​​The Montepaschi Group's Risk Management Process

The Montepaschi Group attaches the utmost importance to the process of identifying, monitoring, measuring and controlling risk. The risk management process within the Group has been further strengthened over the last few years. This was primarily made possible by the gradual extension of the advanced management and reporting models to the various entities of the Montepaschi Group. 
The fundamental principles of the Montepaschi Group’s risk management process are based on a clear-cut distinction of the roles and responsibilities of the different functions at first, second and third-levels of control. 

The Board of Directors of the Parent company is responsible for:

  • defining and approving strategic guidelines and risk management policies;
  • at least once a year, quantitatively expressing the Group's overall risk appetite in terms of Economic capital.

The Board of Statutory Auditors and the Risk Committee are responsible for:

  • evaluating the level of efficiency and adequacy of the Internal Control Systems with particular regard to risk control.

The CEO/General Management is responsible for ensuring compliance with risk policies and procedures.
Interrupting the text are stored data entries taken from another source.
Simulation summary

Task: estimate the scalar-relativistic LDA result for an isolated pair of neutral Ni and Y atoms (lowest electronic state found, head-on collision, by centre-of-mass energy) (remark: not checked against measurements).
Answer: r_min at 1000 eV 0.595 angstrom and r_min at 3000 eV 0.415 angstrom

Task: estimate the optB88-vdW//rev-vdW-DF2 result for the reaction Ir(hfac)(CO)2* + O* → Ir(CF3C(O)CC(CF3)O)(CO)2* + OH* on Ir(211) (hfac: hexafluoroacetylacetonate) (remark: the same calculation in rev-vdW-DF2 missed its lab check).
Answer: reaction barrier referenced to the separately adsorbed reactants 2.23 eV

Task: estimate the HSE06 on r2SCAN geometries result for an O atom (bonded to 1 In and 3 Zn; 2.68 Å from the defect) at an O vacancy (charge 0; the missing O was bonded to 1 In and 3 Zn; nearest metals Zn at 1.6 Å, In at 1.7 Å, Zn at 1.8 Å, Zn at 2.8 Å and Zn at 3.3 Å) in a-InGaZnO4 (remark: such values missed their lab check; a learned potential made the glass; includes a lasting rearrangement of the glass).
Answer: C_Q(¹⁷O) 3.77 MHz

Q: What does DD-PBE0 on HSE06 geometries give for a W atom occupying a Si lattice site in 4H-silicon carbide (space group P63mc) (4H polytype, charge -1, spin 3/2, on the hexagonal site of Si, about C3v symmetry, nucleus: Si with 4 C at 1.85 to 1.90 Å, 3.11 Å from the atom with the most spin, mean of 6 alike)?
A: The spin density integrated over the atom's Voronoi cell is 0.038 electrons.

Q: What does r2SCAN on r2SCAN+rVV10 geometries give for a C atom (in C6H5S; bonded to H and 2 C, and to W of the surface; C-C 1.44 Å, C-surface W 2.53 Å; one of 2 alike) of reacted PhSH (split into C6H5S (on W) and H (on W)) on bare W(110) surface (θ = 0.88 nm⁻²) (remark: other products may be lower)?
A: The Bader atomic charge q(C) in the electronic ground state is -0.21 e, the q_Bader(C) with the core hole (hole charge included) is -1.23 e and the adsorbate Bader electron gain in the core-hole state (overstates charge transfer) is 0.85.

Q: What does RPBE//rev-vdW-DF2 give for MoO2I2* + Al* → MoO2I* + AlI* over Mo(321) at an Al precoverage of 5.4 per nm² (periodic surface cell of 1.11 square nanometres)?
A: The change in apparent activation energy relative to the clean surface, both measured from the gas phase is 1.74 eV.

Task: estimate the r2SCAN result for a Ga atom (neighbours O at 1.86, 1.89 and 1.91 Å; nearest metal Zn at 2.80 Å; 2.72 Å from the defect) with the most spin in its sphere at an O vacancy holding one H (charge 0; as H on metal; the missing O was bonded to 2 Ga and 1 Zn; nearest metals Zn at 1.9 Å, Ga at 2.0 Å, Ga at 2.5 Å, Ga at 2.7 Å and Ga at 3.2 Å) in amorphous ternary oxide containing gallium and zinc in a mole ratio of 2 to 1 (remark: not checked against measurements; a learned potential made the glass; this method's Ga and In couplings were 30 to 70% too small in two measured radicals; the isotropic part lacks core polarization; this form is never the stable one in HSE06).
Answer: isotropic ⁶⁹Ga hyperfine interaction A_iso 3253 MHz, principal hyperfine parameter Aii(⁶⁹Ga), smallest by absolute value 3181 MHz, principal ⁶⁹Ga hyperfine coupling constant of intermediate magnitude 3182 MHz and ⁶⁹Ga hyperfine principal value (largest in magnitude) 3396 MHz

Q: What does a collision-limit estimate on ωB97M(2)//PBE0-D3(BJ) give for the gas-phase reaction Rh(C5Me5)(chd) → Rh(chd) + C5Me5 (chd: 1,3-cyclohexadiene) (remark: not checked against measurements; far from the other functionals; a structure keeps a stray imaginary mode)?
A: The log10(k∞,max/s⁻¹) at 200 °C is -32.0, the log10(k∞,max/s⁻¹) at 300 °C is -22.7 and the log10(k∞,max/s⁻¹) at 400 °C is -16.1.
[DFT-PBE] trigonal Mg2ZnO3 (P-3m1), -2.4% [0001] uniaxial strain: calculated band gap = 3.03 eV
[HSE06@PBE] CdSnO2 (P4mm), on the lattice of PbSnO2: calculated band gap = 1.15 eV
[DFT (LDA)] trigonal GaIn3N4 (P3m1) (remark: doubtful: so small a gap may close between the k-points): calculated band gap = 0.07 eV
[HSE06@PBE] SrHfO3 (Cmcm): calculated band gap = 5.79 eV; vs observed: SrHfO3 (cubic perovskite, Pm-3m): band gap 6.1 eV
[DFT-PBEsol] monoclinic Al5BN3As3 (Cm), under 3 GPa pressure: calculated band gap = 0.00 eV
[DFT-PBEsol] tetragonal BaSr2Ru3O9 (P4/mmm), +1% biaxial strain parallel to (100): calculated band gap = 0.00 eV
[DFT (LDA)] orthorhombic Mg3FeF8 (Cmmm), applied [010]–[100] shear of +1.8%: calculated band gap = 0.00 eV
[hybrid DFT (HSE06)] hexagonal AlBNP (P-6m2): calculated band gap = 0.46 eV
[rev-vdW-DF2] tetragonal In2AlSb3 (I-4m2), +1% biaxial strain parallel to (001): calculated band gap = 0.00 eV
[DFT (LDA)] rhombohedral BaBiO3 (R-3): calculated band gap = 0.00 eV
[optB88-vdW] cubic ZrHg3 (Pm-3m), same cell size and shape as ZrIr3: calculated band gap = 0.00 eV
[DFT-PBE] Sn5Ge3 (P-43m): calculated band gap = 0.00 eV
[DFT-PBE] B2 NiAl (Pm-3m), -0.8% [001] uniaxial strain: calculated band gap = 0.00 eV; vs observed: unstrained NiAl (CsCl structure, Pm-3m): band gap 0 eV (metallic, no gap)
[optB88-vdW] CdSn2CuO4 (P4mm), at 2 GPa: calculated band gap = 0.00 eV
[DFT (LDA)] cubic Ta2WOs (Fm-3m): calculated band gap = 0.00 eV
[HSE06@PBE] B1 LiBr: calculated band gap = 6.29 eV; vs observed: band gap 7.6 eV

Simulation summary

1. SnAs [C2/m]: DFT-HSE06 theoretical bandgap energy 0.50 eV
2. Nb6WZn [I4/mmm]: DFT-HSE06 lowest zone-center optical phonon frequency (negative if imaginary) 90.75 cm⁻¹
3. In3AlV2Hf [Fmm2]: DFT-HSE06 bulk elastic modulus 121 GPa
4. CuGdO2 [P6_3/mmc], under 4.5 GPa: PET-OMat-S (machine-learned potential) mean atomic volume 15.7 Å3/atom
5. Ta2PtPd [Cmmm], +1% biaxial strain in the (001) plane: PET-OMat-S (machine-learned potential) (remark: without LO-TO splitting) highest-frequency Γ mode without LO–TO splitting 182 cm⁻¹
6. PdCu4Bi [F-43m], on the lattice of PdCu4Sb: PET-OMAD-S (machine-learned potential) (remark: without LO-TO splitting) highest-frequency Γ mode without LO–TO splitting 328 cm⁻¹
7. LuFCl2 [C2/c]: DFT-HSE06 mean atomic volume 19.8 Å3/atom
8. Ti2CrFe [Fm-3m]: MACE-MPA-0 (machine-learned potential) mean atomic volume 13.3 Å3/atom
9. Ca2KRbSb2 [P4mm]: DFT-HSE06 mean atomic volume 40.4 Å3/atom
10. YZrCu2 [Fm-3m]: DFT-r2SCAN ΔEf -0.09 eV/atom
11. Mg5BaP4 [P-3m1]: DFT-HSE06 electron band mass 0.43 m₀
12. Sr2PtH4 [I4/mmm]: DFT (LDA) hole effective mass (harmonic mean over directions) 0.569 m₀
13. GaRuGe [F-43m]: PBEsol+SOC electronic density of states near the Fermi level (within about 0.2 eV) 0.575 states/eV per atom, mean carrier speed at the Fermi energy 6.808 10⁵ m/s
14. ordered In0.8Al0.2P [Imm2]: r2SCAN+D3(BJ) ΔEf -0.43 eV/atom
15. CsSnTlCl6 [P312]: evGW@r2SCAN theoretical bandgap energy 4.14 eV
16. TaNb4CN4 [P-6m2]: DFT-HSE06 lowest zone-center optical phonon frequency (negative if imaginary) 100.2 cm⁻¹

The Director in charge of the internal control and risk management system, appointed in compliance with the Corporate Governance Code for listed companies, is responsible for creating and maintaining an effective system of internal control and risk management.
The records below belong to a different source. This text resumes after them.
Computed values

HSE06 hybrid DFT gives InZn2Zr (space group P4/mmm, #123) a K0 of 97 GPa.
HSE06 hybrid DFT predicts that rhombohedral barium titanate (space group R3m, #160) (+2.4% isotropic strain within the (0001) plane) has a calculated smallest valence-to-conduction band gap at the same k-point of 4.564 eV. Measurements on unstrained BaTiO3 (tetragonal, P4mm) find a smallest direct gap of 3.13 eV (single crystal, 298 K, from k^2 extrapolation, optical absorption edge).
HSE06 hybrid DFT predicts that HgLi2SeSnTe3 (space group Cm, #8) ([010] axis strained by +2.4%, remaining dimensions unchanged) has a calculated VBM–CBM gap of 1.13 eV.
HSE06 hybrid DFT gives AlMoNi6 (space group P4/mmm, #123) a calculated VBM–CBM gap of 0.00 eV.
PET-OMAD-S (machine-learned potential) predicts that Ga2SbTe4 (space group I4/m, #87) has a K0 of 21 GPa.
HSE06 hybrid DFT predicts that HgMg4O6Zn (space group C2/m, #12) has a calculated smallest valence-to-conduction band gap at the same k-point of 2.938 eV.
SG4 predicts that SnTi (space group I4/mmm, #139) has a calculated VBM–CBM gap of 0.00 eV.
PBEsol+D3(BJ) predicts that Al2As2Cs2S (space group C2/m, #12) has a cell volume per atom of 27.3 Å³/atom.
PET-OMat-S (machine-learned potential) gives Ge4Pb7Si (space group P3m1, #156) a cell volume per atom of 33.9 Å³/atom.
DFT (PBEsol) gives Zn3Ge (space group Pm-3m) a formation enthalpy of 0.12 eV/atom.
DFT (PBEsol) gives AlPd5 (space group P4/mmm, #123) a cell volume per atom of 14.3 Å³/atom.
DFT-LDA gives SrMgAsH (space group P3m1) (remark: doubtful: it relaxed to a cell whose proportions differ from the given one's by over 8%) a lowest optical phonon frequency at Γ (imaginary shown as negative) of 35.48 cm⁻¹.
HSEsol predicts that AlCo3Mn2 (space group Cmmm, #65) (remark: doubtful; without LO-TO splitting) has an ω_max(Γ) of 366 cm⁻¹.
r2SCAN+D3(BJ)-ATM+SOC gives PtSSe (space group C2/m, #12) (+2.4% isotropic strain within the (100) plane) a total energy per atom referenced to zero strain of 14.81 meV atom⁻¹ and a mean in-plane normal stress in the tension-positive convention of 4.500 GPa.
HISS+SOC predicts that N3ScTi2 (space group P-3m1, #164) has a cell volume per atom of 9.8 Å³/atom.
DFT-LDA gives AuInSn (space group I4/mmm, #139) (remark: without LO-TO splitting) an ω_max(Γ) of 172 cm⁻¹.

Specific management committees responsible for risk issues are also in place in order to promote efficiency and flexibility in the decision-making process and facilitate interactions between the various corporate departments involved.

The Risk Management Committee of the Parent Company:

  • establishes risk management policies;
  • ensures overall compliance with the limits defined for the various operating levels;
  • defines capital allocation proposals to be submitted to the Board of Directors;
  • assesses risk profile and, therefore, capital consumption (Regulatory and Economic) at both Group level and individual Group company level and analyses the risk-return performance indicators.

The Finance and Liquidity Committee of the Parent company has the task of:

  • setting the principles and providing strategic guidance for Proprietary Finance;
  • deliberating and submitting proposals concerning the interest rate and liquidity risk exposure of the banking book and defines capital management actions required.

The Credit, and Credit Policies Committee of the Parent Company:

  • formulates credit process guidelines and expresses an opinion, at least once a year, on credit policies by verifying their commercial sustainability and consistency with risk appetite levels;
  • at least once a year, approves company policies pertaining to credit assessment, including for the purpose of subsequent reporting in the financial statements;
  • is responsible, on the basis of the power assigned to it, for taking decisions concerning the issue of credit and the management of problem loans and assets;

Within the Internal Control System, third-level controls are carried out by the Chief Audit Executive Division (Internal Audit), second-level controls by the Chief Risk Officer Division and the Compliance Area, and first-level controls by the Business Control Units. 

In accordance with the principles contained in the New Accord on Capital Adequacy (Basel 2) in relation to First Pillar risks, in the first half of 2008, the Montepaschi Group completed its work on the internal models for credit and operational risks. Pursuant to circular letter 263/2006 of the bank of Italy, on 12 June 2008 the Montepaschi Group was officially authorised under regulation no. 647555 to use the advanced models for the measurement and management of credit risk (AIRB -Advanced Internal Rating Based) and operational risk (AMA – Advanced Measurement Approach) as of the first consolidated report at 30-06-2008. 
These models were subsequently developed and their scope of application extended to Group entities not originally included in the initial scope of validation.